Publications
Physics-Informed Machine Learning for DRAM Error Modeling
Baseman, Elisabeth; Debardeleben, Nathan; Blanchard, Sean; Moore, Juston; Tkachenko, Olena; Ferreira, Kurt B.; Siddiqua, Taniya; Sridharan, Vilas
As the scale of high performance computing facilities approaches the exascale era, gaining a detailed understanding of hardware failures becomes important. In particular, the extreme memory capacity of modern supercomputers means that data corruption errors which were statistically negligible at smaller scales will become more prevalent. In order to understand hardware faults and mitigate their adverse effects on exascale workloads, we must learn from the behavior of current hardware. In this work, we investigate the predictability of DRAM errors using field data from two recently decommissioned supercomputers: Cielo, at Los Alamos National Laboratory, and Hopper, at Lawrence Berkeley National Laboratory.

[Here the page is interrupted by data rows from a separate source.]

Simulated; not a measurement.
{"formula": "La3Mg2Pt3In", "space_group": "Amm2", "property": "Bader charges", "method": {"name": "r²SCAN, with Bader's analysis of the density", "program": "our DFT code", "known_error": "In our tests on over 100 crystals, our DFT code's and VASP's mean charges of an element differed by 0.01 e in the median, and by about 0.3 e at most, in perchlorates, where our DFT code's match a calculation with all the electrons."}, "notes": ["Sites are numbered by element in the order of the structure's list, and are given only where an element's atoms differ by 0.05 e or more.", "A Bader charge is not an oxidation state: in a salt it's usually smaller, and in an alloy it also counts how the atoms share the space.", "Our own script averages the atoms' charges, and gives any maximum of the density on a bond between two like atoms of a non-metal or metalloid to those atoms.", "Electrons between the atoms, as in an electride, count as an atom's unless the density has a maximum there.", "The values leave out spin–orbit coupling."], "structure": {"cell": {"a": 4.179, "b": 13.321, "c": 7.673}, "sites": [["La", "2a", 0, 0, 0], ["La", "4d", 0, 0.2061, 0.3706], ["Mg", "4e", 0.5, 0.1175, 0.6984], ["Pt", "2a", 0, 0, 0.5939], ["Pt", "4e", 0.5, 0.169, 0.0776], ["In", "2b", 0.5, 0, 0.345]], "relaxed_in": "r²SCAN", "starting_structure": "a guess, made by putting other elements into another crystal's structure, and relaxing or resizing it with learned potentials"}, "values": {"mean_charges_e": {"La": 1.44, "Mg": 1.4, "Pt": -2.33, "In": -0.13}, "charges_of_unlike_sites_e": {"Pt1": -2.71, "Pt2": -2.14}, "mean_basin_volumes_Å3": {"La": 22.7, "Mg": 7.8, "Pt": 35.2, "In": 24.0}}, "ground_state": {"method": "r²SCAN", "program": "our DFT code", "energy_above_hull_meV_per_atom": 0, "magnetic_order": "none"}, "run_times": {"this_property": ["Our DFT code, r²SCAN single point with Bader charges (9 atoms, 420 k-points): 62 s on 4 vCPUs (AMD EPYC)."]}}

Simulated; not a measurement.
{"formula": "Fe2GeO4", "space_group": "I4_1/a", "property": "the band gap in LAK, TASK, mTASK or HLE17, semilocal stand-ins for a hybrid", "method": {"name": "a meta-GGA made for gaps, starting from the crystal as relaxed in r²SCAN+U (U = 2.5 eV on Fe)", "program": "VASP 6.6.1", "settings": {"functional": "TASK"}, "run_in": "TASK", "in_general": "Each meta-GGA is self-consistent on the ground state's structure and magnetic order, without spin–orbit coupling. In our tests against measured gaps, mean errors for s–p semiconductors and wide-gap insulators were: TASK +0.1 and −0.5 eV, mTASK +0.4 and +0.5, LAK −0.2 and −2.4, HLE17 −0.3 and −1.7, and r²SCAN −0.6 and −2.5. All were low for oxides with empty d shells, and TASK averaged −0.7 in oxides and fluorides. VASP gives the levels, and our own scripts find the band edges. Any check in GPAW calls Libxc through a wrapper of our own for LAK and HLE17, and makes some of its PAW files afresh."}, "caution": "Some of these results are doubtful; see the notes after them.", "values": {"band_gap_in_TASK_in_eV": 0.5, "excess_of_the_least_direct_gap_over_the_band_gap_in_TASK_in_eV": 0.02}, "structure": {"origin_choice": 2, "cell": {"a": 5.953, "c": 8.469}, "sites": [["Fe", "8c", 0, 0, 0], ["Ge", "4b", 0, 0.25, 0.625], ["O", "16f", 0.0054, 0.0062, 0.7463]], "relaxed_in": "r²SCAN+U (U = 2.5 eV on Fe)", "starting_structure": "a measured one from the Crystallography Open Database"}, "notes_on_the_results": {"notes": ["Band gap in TASK, by VASP, on the structure and in the magnetic order that r²SCAN+U gave: 0.50 eV, indirect. The least direct gap is 0.51 eV. That is in the zone of the magnetic cell, which is twice as large as the crystal's primitive cell and folds its bands. It has no U, but was started by a run in r²SCAN with one, in the ground state's filling of the d orbitals, and ended with markedly different occupations.", "Band gap in r²SCAN+U itself, by our DFT code in the ground state: 1.65 eV, direct.", "Moments within atomic spheres in TASK: Fe 3.55 μB (r²SCAN+U has 3.47)."], "on_the_method": {"caveats": ["The run that gave this gap has no U, but was started by a run in r²SCAN with one, in the ground state's filling of the d orbitals, and ended with markedly different occupations."]}}, "run_times": {"this_calculation": ["VASP, TASK ground state and band-edge search, including its r²SCAN+U start (28 atoms, 32 k-points, spin-polarised): 2.7 h on 16 vCPUs (AMD EPYC)."]}}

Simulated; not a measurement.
{"formula": "MgCr3(SO4)6", "space_group": "R3", "property": "effective masses", "method": {"name": "r²SCAN+U without spin–orbit coupling or phonons, as the bare bands' conductivity masses, averaged over each edge's carriers at 300 K", "program": "The DFT code and BoltzTraP2 26.3.1"}, "notes": ["A carrier's mass is the harmonic mean over directions.", "The distance to the next band is the least at one k-point, among the states within 0.1 eV of the edge.", "A density-of-states mass is that of one band with both spins which would hold as many carriers.", "The moments are held in their order, which a real crystal may have lost at 300 K. Another order, even of nearly the same energy, can halve or double a heavy mass.", "These masses can depend strongly on the U, and with the same U two codes differed by a quarter in one of our tests. Real carriers in such a crystal may hop as small polarons, which are left out.", "Coordinates of k are in the reciprocal axes of the conventional cell.", "The remaining notes are on the crystal's structure and ground state.", "In our tests on oxides, the gap in r²SCAN with a U missed measured ones by 0.5 eV on average, and was about as often too wide as too narrow.", "r²SCAN+U can choose the wrong magnetic order, or give one to a crystal that really has none."], "caution": "Some of these results are doubtful; see the notes after them.", "values": {"electron_mass_mₑ": 14, "electron_masses_by_direction_mₑ": {"in the ab plane": 18, "along c": 9.9}, "electron_density_of_states_mass_mₑ": 4.6, "effective_density_of_conduction_states_at_300_K_per_cm3": 2.4e+20, "conduction_bottom_at": "Γ", "distance_to_the_next_conduction_band_of_its_spin_eV": 2.73, "distance_to_the_conduction_bottom_of_the_other_spin_eV": 2.48, "hole_mass_mₑ": 12, "hole_masses_by_direction_mₑ": {"in the ab plane": 11, "along c": 17}, "hole_density_of_states_mass_mₑ": 8.0, "effective_density_of_valence_states_at_300_K_per_cm3": 5.7e+20, "valence_top_at": "zone-boundary point k = (0.5, 0, 0.5)", "distance_to_the_next_valence_band_of_its_spin_eV": 0.04, "distance_to_the_valence_top_of_the_other_spin_eV": 0.59}, "structure": {"cell": {"a": 8.126, "c": 22.241}, "sites": [["Mg", "3a", 0, 0, 0.0002], ["Cr", "3a", 0, 0, 0.2055], ["Cr", "3a", 0, 0, 0.5108], ["Cr", "3a", 0, 0, 0.7138], ["S", "9b", 0.0422, 0.6683, 0.7758], ["S", "9b", 0.0459, 0.3746, 0.2734], ["O", "9b", 0.021, 0.8056, 0.053], ["O", "9b", 0.039, 0.2155, 0.9448], ["O", "9b", 0.082, 0.2182, 0.5604], ["O", "9b", 0.0983, 0.2317, 0.2563], ["O", "9b", 0.1405, 0.459, 0.331], ["O", "9b", 0.1664, 0.7075, 0.4361], ["O", "9b", 0.1902, 0.7531, 0.8232], ["O", "9b", 0.1913, 0.7484, 0.1288]], "relaxed_in": "r²SCAN+U (U = 1 eV on Cr)", "starting_structure": "a calculated one from the Materials Project"}, "ground_state": {"method": "r²SCAN+U", "program": "dft", "energy_above_hull_meV_per_atom": 13, "magnetic_order": "ferromagnetic"}, "notes_on_the_results": {"notes": ["The gap of these bands, 0.19 eV, is well under HSE06's, 1.40, but HSE06 can overstate the gaps of such compounds, so either may be the nearer.", "The real crystal may be a metal, without these band edges."], "on_the_method": {"known_error": "We have no test on magnets or on bands as narrow as its electrons' and holes', whose masses depend strongly on the functional and the U, and whose real carriers often hop as small polarons."}}, "run_times": {"this_property": ["r²SCAN+U single point with band energies, 4 runs (34 atoms, 98 k-points, spin-polarised): from 55 s (bands at 23 k-points) to 4.1 min (bands at 320 k-points) on 16 vCPUs (AMD EPYC), summing to 11 min.", "BoltzTraP2, band interpolation and Boltzmann transport (34 atoms, 8 bands, 121 irreducible k-points): 6 s on 4 vCPUs (AMD EPYC).", "Together these used 2.9 vCPU-hours."]}}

Due to the volume and complexity of the field data, we apply statistical machine learning to predict the probability of DRAM errors at previously un-accessed locations. We compare the predictive performance of six machine learning algorithms, and find that a model incorporating physical knowledge of DRAM spatial structure outperforms purely statistical methods. Our findings both support expected physical behavior of DRAM hardware as well as providing a mechanism for real-time error prediction. We demonstrate real-world feasibility by training an error model on one supercomputer and effectively predicting errors on another. Our methods demonstrate the importance of spatial locality over temporal locality in DRAM errors, and show that relatively simple statistical models are effective at predicting future errors based on historical data, allowing proactive error mitigation.